Missing memory barriers

Avery Pennarun apenwarr at gmail.com
Fri Feb 28 01:10:31 EST 2014


On Thu, Feb 27, 2014 at 7:48 AM, Kalle Valo <kvalo at qca.qualcomm.com> wrote:
> Avery Pennarun <apenwarr at gmail.com> writes:
>> - there are definitely some missing memory barriers in here; in a few
>> cases you can clearly see a write getting done before the read that
>> came before it.  Looking at the definitions for iowrite32 and
>> ioread32, and for rmb() and wmb(), we can see that the use of rmb()
>> and wmb() do not work properly (at least on ARM) when you care about
>> the ordering between reads and writes.  However, I don't think this
>> actually causes the problem.
>
> Can you tell more about this, please? Did you find out where we are
> actually doing it wrong?

Sure.  It's been a while since I wrote the above and it was with an
older version of the ath10k driver, but basically what happens is as
follows.

● ● ● ●

--- About this exercise ---
Please answer from the message on missing memory barriers: on what architecture does the writer say rmb() and wmb() fail to work properly when the ordering between reads and writes matters?

--- Data provided ---
● ● ● ●

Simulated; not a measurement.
{"formula": "Na3La2PuTe6", "space_group": "C2/m", "property": "magnetic ground state among collinear orders", "method": {"name": "r²SCAN+rVV10", "program": "dft", "known_error": "On compounds of Ce, Yb and the actinides in our tests, it told rightly whether a magnet has a net moment or is an antiferromagnet in 29 of 41, and gave moments to 30 of 43 that have no magnetic order."}, "notes": ["The moments are spins alone, and a site's is that within a sphere whose radius is about 0.4 of its atom's shortest bond.", "The values with spin–orbit coupling rest on a further run, with no atom moved and the spins started along c. All the others leave it out. A small change in an actinide's spin doesn't show that the coupling matters little.", "A partly filled 5f shell has several states in r²SCAN, and a calculation can end in one that is up to 0.1 eV per atom above the lowest, with another gap and another ranking of the magnetic orders.", "The moments on plutonium are the spins alone, without the orbital moment, which opposes the spin and is usually as large or larger. The real moments on plutonium, and their order, may be quite different, or they may vanish. With five 5f electrons plutonium's real moment is about 1 μB at most, and with six it is zero, so a larger spin here doesn't mean a larger real moment.", "With moments on an open 5f shell, the gap in r²SCAN+rVV10 was typically one to two thirds of HSE06's in our tests, both without spin–orbit coupling, which may narrow them.", "With spin–orbit coupling a gap in r²SCAN+rVV10 is usually too narrow, so it needn't be nearer the real one than the gap without."], "caution": "Some of these results are doubtful; see the notes after them.", "values": {"magnetic_order": "antiferromagnetic", "kind_of_order_is_decided_in_this_method": false, "net_moment_μB_per_formula_unit": 0.0, "site_moments_μB": {"Pu": [4.97, -4.97]}, "with_spin_orbit": {"sizes_of_spin_moments_μB": {"Pu": 4.78}}, "without_it_on_the_same_k_points": {"sizes_of_spin_moments_μB": {"Pu": 4.97}}, "list_of_orders": [{"order": "the ground state's order (spins opposed in all of the Pu–Pu pairs at 7.84 Å and all at 7.93 Å)", "energy_meV_per_magnetic_atom": -0.4}, {"order": "spins opposed in none of the Pu–Pu pairs at 7.84 Å and all at 7.93 Å", "energy_meV_per_magnetic_atom": -0.3}, {"order": "parallel spins", "energy_meV_per_magnetic_atom": 0}, {"order": "spins opposed in none of the Pu–Pu pairs at 7.84 Å and half at 7.93 Å", "energy_meV_per_magnetic_atom": 0.1}]}, "structure": {"cell": {"a": 7.954, "b": 13.732, "c": 7.835, "beta": 109.69}, "sites": [["Na", "2a", 0, 0, 0], ["Na", "4g", 0, 0.332, 0], ["La", "4h", 0, 0.1665, 0.5], ["Pu", "2d", 0, 0.5, 0.5], ["Te", "4i", 0.2535, 0, 0.7435], ["Te", "8j", 0.2448, 0.3364, 0.7439]], "relaxed_in": "r²SCAN+rVV10", "starting_structure": "a calculated one from the Alexandria database"}, "ground_state": {"method": "r²SCAN+rVV10", "program": "dft", "energy_above_hull_meV_per_atom": 0}, "notes_on_the_results": {"notes": ["By their coarse meshes of k-points, the list's energies can be several meV off.", "The magnetic order is undecided, since the lowest states are too close to rank with confidence. One of them has a net moment of 5.0 μB per formula unit, and the values are for another. Spins are opposed in all of the Pu–Pu pairs at 7.84 Å and in all at 7.93 Å. With its spins parallel, the net moment is 5.00 μB per formula unit, which counts the spin outside the spheres too.", "This is the lowest state found from six collinear starts. The list's distances and energies, per Pu, are from rougher runs with fewer k-points, on the structure relaxed from parallel spins. With the full k-points, and relaxed only where that promised a gain, this state lies 0.3 meV per Pu below parallel spins. Relaxing this order promised next to no gain, so its structure is the one to which the parallel start relaxed. The gap depends on the order: in r²SCAN+rVV10 and on the same k-points, another state, with a net moment of 5.0 μB per formula unit, has a gap that is 0.13 eV narrower. The list leaves out further states, from +1.9 up.", "The ground state's band edges weren't searched for again with spin–orbit coupling, so its gap with that may be too wide."]}}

● ● ● ●

--- Result for this exercise ---
At least on ARM.